If the likely bound of the problem is easily stored in memory it is practical to generate a Range, which is fast, and then Select from that. Since the Range will be unpacked by Select you must consider the unpacked size. For example:


ByteCount @ Developer`FromPackedArray @ Range@1*^7



240 000 032



This is a reasonable starting size in many cases.


Finding five values take a quarter of a second:


Select[Range@1*^7, PrimeQ[#^6 + 1091] &, 5] // Length // Timing


{0.249, 5}


Fining all values with a seed <= 10^7:


Select[Range@1*^7, PrimeQ[#^6 + 1091] &] // Length // Timing


{19.797, 3338}

You can see that this scales pretty well, without excessive overhead in the case that values are found quickly, yet for your search 3338 results can be found before the limit is reached.


(The seeds found with this method need to be converted to primes with #^6 + 1091 &.)

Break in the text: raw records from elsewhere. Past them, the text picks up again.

Calculated properties

sinoite (disilicon dinitride oxide), sulfur dopant on an oxygen site | DFT (r2SCAN) | r<sub>min</sub>(S–Si), charge state q = +1 2.15 angstrom | off-center distance of the S dopant, charge state +1 0.80 angstrom | r<sub>min</sub>(S–Si), charge state q = 0 2.09 angstrom | off-center distance of the S dopant, charge state 0 0.76 angstrom | r<sub>min</sub>(S–Si), charge state q = -2 2.21 angstrom | off-center distance of the S dopant, charge state -2 1.70 angstrom
β-silicon nitride [P6<sub>3</sub>/m, hexagonal], sulfur dopant on a nitrogen site, on the 2c site with 3 Si neighbours at a mean 1.73 Å | hybrid DFT (HSE06) | r<sub>min</sub>(S–Si), charge state q = +1 2.10 angstrom | off-center distance of the S dopant, charge state +1 0.01 angstrom | r<sub>min</sub>(S–Si), charge state q = -1 2.04 angstrom | off-center distance of the S dopant, charge state -1 0.24 angstrom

Calculated properties

With DFT (r2SCAN), we obtain for Sr4Sn5Si2 [P2/m] a bare plasma frequency ωpl of 3.00 eV, a Fermi-surface rms average of vF of 4.85 ×10⁵ m/s, a ρλ of 28.3 ×10⁻¹⁶ Ω m², a minimum plasma frequency of 2.64 eV, a ħω_p (max) of 3.38 eV and a ρλ product along the best axis of 25.0 ×10⁻¹⁶ Ω m².
Calculations on Nb3Mo4 [I4/mmm] with DFT (r2SCAN) yield a bare plasma frequency ωpl of 7.37 eV, a Fermi-surface rms average of vF of 7.93 ×10⁵ m/s, a ρλ of 7.65 ×10⁻¹⁶ Ω m², a minimum plasma frequency of 6.83 eV, a ħω_p (max) of 7.62 eV and a ρλ product along the best axis of 7.17 ×10⁻¹⁶ Ω m².
With DFT (r2SCAN), we obtain for Ba2Mg12Al7 [P-3] a bare plasma frequency ωpl of 3.27 eV, a Fermi-surface rms average of vF of 4.62 ×10⁵ m/s, a ρλ of 23.0 ×10⁻¹⁶ Ω m², a minimum plasma frequency of 2.82 eV, a ħω_p (max) of 4.02 eV and a ρλ product along the best axis of 16.0 ×10⁻¹⁶ Ω m².
With DFT (r2SCAN), we obtain for InZr5S8 [Cm] a bare plasma frequency ωpl of 1.74 eV, a Fermi-surface rms average of vF of 2.18 ×10⁵ m/s, a ρλ of 38.8 ×10⁻¹⁶ Ω m², a minimum plasma frequency of 0.98 eV, a ħω_p (max) of 2.51 eV and a ρλ product along the best axis of 20.3 ×10⁻¹⁶ Ω m².
With DFT (r2SCAN), we obtain for YPd6Ga4 [P-6m2] a bare plasma frequency ωpl of 4.12 eV, a Fermi-surface rms average of vF of 4.58 ×10⁵ m/s, a ρλ of 14.8 ×10⁻¹⁶ Ω m², a minimum plasma frequency of 3.96 eV, a ħω_p (max) of 4.42 eV and a ρλ product along the best axis of 13.4 ×10⁻¹⁶ Ω m².
With DFT (r2SCAN), we obtain for Ca2Pt2Ag [Immm] a bare plasma frequency ωpl of 4.55 eV, a Fermi-surface rms average of vF of 7.31 ×10⁵ m/s, a ρλ of 18.8 ×10⁻¹⁶ Ω m², a minimum plasma frequency of 3.76 eV, a ħω_p (max) of 5.52 eV and a ρλ product along the best axis of 13.9 ×10⁻¹⁶ Ω m².
With DFT (r2SCAN), we obtain for Pd12Cu6Sb [R-3] a bare plasma frequency ωpl of 3.67 eV, a Fermi-surface rms average of vF of 3.47 ×10⁵ m/s, a ρλ of 14.7 ×10⁻¹⁶ Ω m², a minimum plasma frequency of 3.48 eV, a ħω_p (max) of 4.04 eV and a ρλ product along the best axis of 12.3 ×10⁻¹⁶ Ω m².
Calculations on VW2Mo [P4/mmm] with DFT (r2SCAN) yield a bare plasma frequency ωpl of 6.56 eV, a Fermi-surface rms average of vF of 8.47 ×10⁵ m/s, a ρλ of 10.4 ×10⁻¹⁶ Ω m², a minimum plasma frequency of 6.46 eV, a ħω_p (max) of 6.74 eV and a ρλ product along the best axis of 9.98 ×10⁻¹⁶ Ω m².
Computed values

[GGA-PBEsol] hexagonal Mg14InBi in No. 187, neutral interstitial He atom (He(i)), supercell of 48 atoms: density of states within about 0.4 eV of the Fermi energy = 0.415 states/eV per atom
[BEEF-vdW] WMoCrC3 in P3m1, neutral W-on-Mo antisite, 24-atom cell (remark: doubtful: the average over energy may be far from the value at the Fermi level itself, and can even change the other way): density of states within about 0.4 eV of the Fermi energy = 0.257 states/eV per atom
[r2SCAN+D3(BJ)-ATM] B2 RuSi, Re replacing Si (Re(Si)), sublattice concentration 1/16: density of states within about 0.4 eV of the Fermi energy = 0.198 states/eV per atom, spin polarisation of the electronic states near the Fermi level = 10.09 %, net magnetic moment of the simulation cell (spin only) = 2.292 μB, largest single-site spin moment (m_max) = 1.500 μB
[rVV10] Hf3TiSe6Te2 in P2/m, I substituting for Te, 1 in 4: density of states within about 0.4 eV of the Fermi energy = 0.391 states/eV per atom
[GGA-PBEsol] tetragonal PtRh2S4 in No. 141, Bi replacing S (Bi(S)), sublattice concentration 1/16: density of states within about 0.4 eV of the Fermi energy = 0.453 states/eV per atom
[r²SCAN] tetragonal RhCoNiAl in No. 119: density of states within about 0.4 eV of the Fermi energy = 0.730 states/eV per atom, spin polarisation of the electronic states near the Fermi level = -58.30 %, largest single-site spin moment (m_max) = 1.840 μB
[r²SCAN] hexagonal Mn3Fe3Ge2 in No. 187, neutral Mn-on-Fe antisite (Mn(Fe)), supercell of 24 atoms: density of states within about 0.4 eV of the Fermi energy = 0.711 states/eV per atom, spin polarisation of the electronic states near the Fermi level = -32.44 %, net magnetic moment of the simulation cell (spin only) = 53.97 μB, largest single-site spin moment (m_max) = 3.506 μB
[r²SCAN] Nb7C3N4 in P-6m2, P substituting for N (site 2 of 2), 8.33% P: density of states within about 0.4 eV of the Fermi energy = 0.463 states/eV per atom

Rb3SrPu2O9 [Cm] / r2SCAN shifted to the HSE06 gap / calculated onset energy in excess of the band gap Eg: 0.03 eV / E_onset (direct absorption, α = 10/μm): 3.61 eV / optical absorption coefficient for vertical transitions at a wavelength of 589 nm: 0.00 per μm / ideal solar cell efficiency for a 0.5 μm thick absorber with direct absorption only: 11.9 %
According to r2SCAN+rVV10, MgBeZn₂O₄ (space group I-42m) has a direction-averaged hole mass mh (harmonic mean) of 0.923 m0.

According to PET-OMat-S (machine-learned potential), high-temperature Ru₂Ge₃ (biaxial ε∥ = +1.5%, (001) plane) (remark: without LO-TO splitting) has an ω_max(Γ) of 300 cm⁻¹.

At the r2SCAN level, BeMg₃Se₄ (space group I-42m) (remark: without LO-TO splitting) shows an ω_max(Γ) of 451 cm⁻¹.

According to MACE-MPA-0 (machine-learned potential), YNbO4 (space group Cmcm) has a Voigt–Reuss–Hill shear modulus of 25.32 GPa, a Young's modulus (Voigt–Reuss–Hill average) of 64.32 GPa, a ν (Hill average) of 0.270, a longitudinal wave velocity of the polycrystalline aggregate of 4.480 km/s, a transverse sound velocity vt of the polycrystalline aggregate of 2.514 km/s and a Debye temperature (elastic) of 324.1 K.

According to HSE06, Cd₆SeS₃Te₂ (space group C2) has a theoretical band gap of 1.39 eV.

According to PET-OMat-S (machine-learned potential), Pd₂NiRu₅ (space group I4/mmm) (remark: without LO-TO splitting) has an ω_max(Γ) of 224 cm⁻¹.

At the PET-OMAD-S (machine-learned potential) level, GaSbO4 (space group F-43m) shows a volume of 25.0 Å3/atom.

According to r2SCAN+rVV10+SOC, Mo₂Zn₂C (space group P6₃/mmc) has a volume of 14.3 Å3/atom.

At the PBEsol level, Cu2Ga2STe3 (space group C2) (-1% biaxial strain in the (001) plane) shows a frequency of the lowest Γ-point optical mode (negative values denote imaginary frequencies) of 58.59 cm⁻¹.

According to r2SCAN+D3(BJ), La₃In₂Ga (space group P-3m1) (+0.75% strain applied along the [11-20] axis) has a theoretical band gap of 0.00 eV.

According to HSE06, SrPdO₃ (space group P6₃mc) has a frequency of the lowest Γ-point optical mode (negative values denote imaginary frequencies) of -133.4 cm⁻¹.

At the SevenNet-l3i5 (machine-learned potential) level, TaAlF6 (space group Fm-3m) shows a frequency of the lowest Γ-point optical mode (negative values denote imaginary frequencies) of -62.54 cm⁻¹.

At the HSE06 level, Pb₅Si₂C (space group Cmm2) shows a theoretical band gap of 0.00 eV.

At the r2SCAN+rVV10 level, TaAuPtNi (space group I-4m2) shows a density of electronic states g(E) within roughly 0.2 eV on either side of the Fermi level of 0.650 states/eV per atom, an average vF of 2.904 10⁵ m/s, an unscreened plasma energy averaged over polarisation directions of 3.494 eV, a Drude plasma frequency for light polarized in the basal plane of 3.931 eV, an intraband plasma energy for polarisation parallel to the c axis of 2.391 eV and a bulk resistivity × MFP, directional mean of 15.27 10⁻¹⁶ Ω m².

According to PET-MAD-S 1.6 (machine-learned potential), BaAuSn (space group P6₃/mmc) has a formation energy from the elements of -0.81 eV atom⁻¹.

According to HSE06+D3(BJ), Ca₂CdI₂Br₄ (space group C2/m) has a volume of 32.5 Å3/atom.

DFT results

PBEsol run on AgSnCrSe3 in Cmcm, (010) surface, 7.2 Å film finished: net moment = 0.50 μB per atom
r2SCAN+D3(BJ) run on Hf1 S8 Sn1 V2 in Pm, 2D slab, 2 layers finished: net moment = 0.17 μB per atom
HSE06 run on CuTa2O6 in P-1, (100) surface, 10.9 Å film (remark: not the ground state) finished: net moment = 0.11 μB per atom
PBEsol run on Cr1 Cu3 Pd3(0001) in P63/m, 8.8 Å film (remark: not the ground state) finished: net moment = 0.54 μB per atom
HSE06 run on MnPt7Ge2 in I4/mmm, (100) surface, 5.9 Å film finished: net moment = 0.49 μB per atom
PBEsol run on Al1 Co1 Cu5(11-20) in R3m, 6.4 Å film finished: net moment = 0.24 μB per atom
PBEsol+SOC run on Ni3 Pt1(010) in C2/m, 3.9 Å film finished: net moment = 0.68 μB per atom
HSE06 run on K1 O6 Pb2 Ru1(010) in P21/c, 9.4 Å film finished: net moment = 0.17 μB per atom
PBEsol+SOC run on Hf3 Ir2 Mn1(110) in P4/mmm, 4.6 Å film finished: net moment = 0.37 μB per atom
HISS run on Be3 N2, (10-10) surface slab, about 7 Å thick, with Mn for the outermost Be finished: net moment = 0.67 μB per atom
PBEsol run on Al2 Fe1 Sc1 in P4/mmm (remark: doubtful: it relaxed to a cell whose proportions differ from the given one's by over 8%) finished: net moment = 0.08 μB per atom
WC run on Ba1 O6 Rh1 Te1(11-20) in P312, 10.5 Å film finished: net moment = 0.00 μB per atom
PBEsol run on B2 Co1 Fe2(101) in P4/mbm, 6.3 Å film finished: net moment = 0.85 μB per atom
HISS run on Mn1 Mo1 Nb1 Ta1(110) in P4mm, 6.6 Å film (remark: doubtful: the cells may be in different spin or electronic states, so their differences needn't come from the stated change) finished: net moment = 0.64 μB per atom
HSE06 run on Au1 Co2 Cu1 Ni1 Pt3 in P-1 finished: net moment = 0.71 μB per atom
PBEsol run on Ge1 Ti1 V1(100) in Pnma, 6.6 Å film (remark: doubtful: the cells may be in different spin or electronic states, so their differences needn't come from the stated change) finished: net moment = 0.26 μB per atom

Q: What does PET-MAD (a learned potential) give for a Σ = 9 (221) CSL boundary in copper containing an interstitial O atom at site 1 and S in place of the tightly packed host atom?
A: The segregation energy per defect is -0.54 eV and the excess volume is 1.28 Å.

Q: What does DFT-r2SCAN give for a Σ11(113) copper grain boundary containing interstitial carbon at position 1 in a 3-fold supercell?
A: The segregation energy per defect is -0.74 eV, the boundary energy is -0.0200 J/m², the excess volume is 0.234 Å and the specific resistance is 0.445 fΩ m².

Q: What does HSE06 (our DFT code, on a learned potential's structure, coarse mesh) give for the Ru (10-12) GB with V_Ru (loose site)?
A: The segregation energy per defect is -0.41 eV.

Q: What does r²SCAN (VASP, on a learned potential's structure, cutoff ev: 450, mesh ang: 32, semicore: True) give for a (11-23) grain boundary in Ru with its roomy atom taken out and O for its tight atom?
A: The segregation energy per defect is -1.25 eV and the boundary energy is 2.07 J/m².

Task: estimate the DFT-r2SCAN result for the Cu Σ11(113) GB with S substituted at its most open site.
Answer: segregation energy per defect -0.22 eV, boundary energy 0.0200 J/m² and excess volume 1.66 Å

Q: What does PET-MAD (a learned potential) give for the C-doped Mo Σ5(310) GB (tight-site substitution)?
A: The segregation energy per defect is -2.12 eV and the excess volume is 0.386 Å.

Q: What does DFT-r2SCAN give for a (10-13) Ru grain boundary containing one C atom in each of interstitial voids 1 and 3?
A: The segregation energy per defect is -0.83 eV, the boundary energy is -0.4 J/m², the excess volume is 0.538 Å and the specific resistance is 0.663 fΩ m².

Task: estimate the DFT-r2SCAN result for a Σ27(115) grain boundary in Co with O in hole 1.
Answer: segregation energy per defect -1.03 eV, boundary energy 0.0400 J/m², excess volume 0.511 Å and specific resistance 0.901 fΩ m²

Task: estimate the DFT-r2SCAN result for a Σ13(320) grain boundary in Cu (second structure) with O at interstitial site 1.
Answer: segregation energy per defect -0.94 eV, boundary energy 0.57 J/m² and excess volume 0.375 Å

Task: estimate the DFT-r2SCAN result for a Σ3(111) twin boundary in cobalt with nitrogen replacing the host atom at the small-volume site in a 4-fold supercell.
Answer: segregation energy per defect 0.82 eV, boundary energy 0.76 J/m², excess volume 0.537 Å and specific resistance 0.9 fΩ m²

Task: estimate the LDA (VASP, on a learned potential's structure, mesh ang: 32) result for a Σ7(123) iridium grain boundary with co-segregated interstitial phosphorus (site 2) and interstitial nitrogen (site 3).
Answer: segregation energy per defect -1.66 eV

Task: estimate the r²SCAN (our DFT code, on a learned potential's structure, mesh ang: 32) result for a Σ9(114) grain boundary in Mo with O for its tight atom.
Answer: segregation energy per defect -1.95 eV

Task: estimate the r²SCAN (our DFT code, on a learned potential's structure, coarse mesh) result for a Σ3(111) grain boundary in Mo with S in hole 1 and S in hole 3.
Answer: segregation energy per defect -2.23 eV

Q: What does r²SCAN (our DFT code, on a learned potential's structure, mesh ang: 32) give for a (10-12) grain boundary in Ru with S for its tight atom?
A: The segregation energy per defect is -1.72 eV.

Q: What does r²SCAN (VASP, on a learned potential's structure, mesh ang: 32, spin orbit: True) give for a Σ11(113) grain boundary in Ir with P for its roomy atom?
A: The segregation energy per defect is -1.54 eV and the boundary energy is -1.47 J/m².

Q: What does r²SCAN (our DFT code, on a learned potential's structure, coarse mesh) give for Mo Σ11(332) GB + O_Mo (loose site) + S_Mo (tight site)?
A: The segregation energy per defect is -1.60 eV.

A method for larger problems



If this will not work, either because you have no idea what the likely upper bound is, or it is too high to hold a Range in memory, then it will be most efficient to operate in blocks, due to Mathematica's vector optimizations.


First, there is a more efficient way to build the list of candidates:


Range[100]^6 + 1091

This takes full advantage of the vectorized operations available.


Pick a large enough block size that the average element processing time is relatively low, but not so large as to process more elements than are likely needed. I will pick a block size of 100,000 and I will try to find 5,000 solutions:


block = 100000;

result = {};


find = 5000;

hits = 0;

Do[
If[hits >= find, Return["Done!"]];
Select[(n block + Range[block])^6 + 1091, PrimeQ] //
(result = {result, #}; hits += Length@#) &,
{n, 0, 1*^9}
] ~Monitor~ n


The results are stored in a linked list rather than using Sow. This has the advantage of letting you open a sub-session and examine the results up to that point. For example, in a separate cell enter:


Flatten @ result // Short

And use F7 to show the results, then resume calculation.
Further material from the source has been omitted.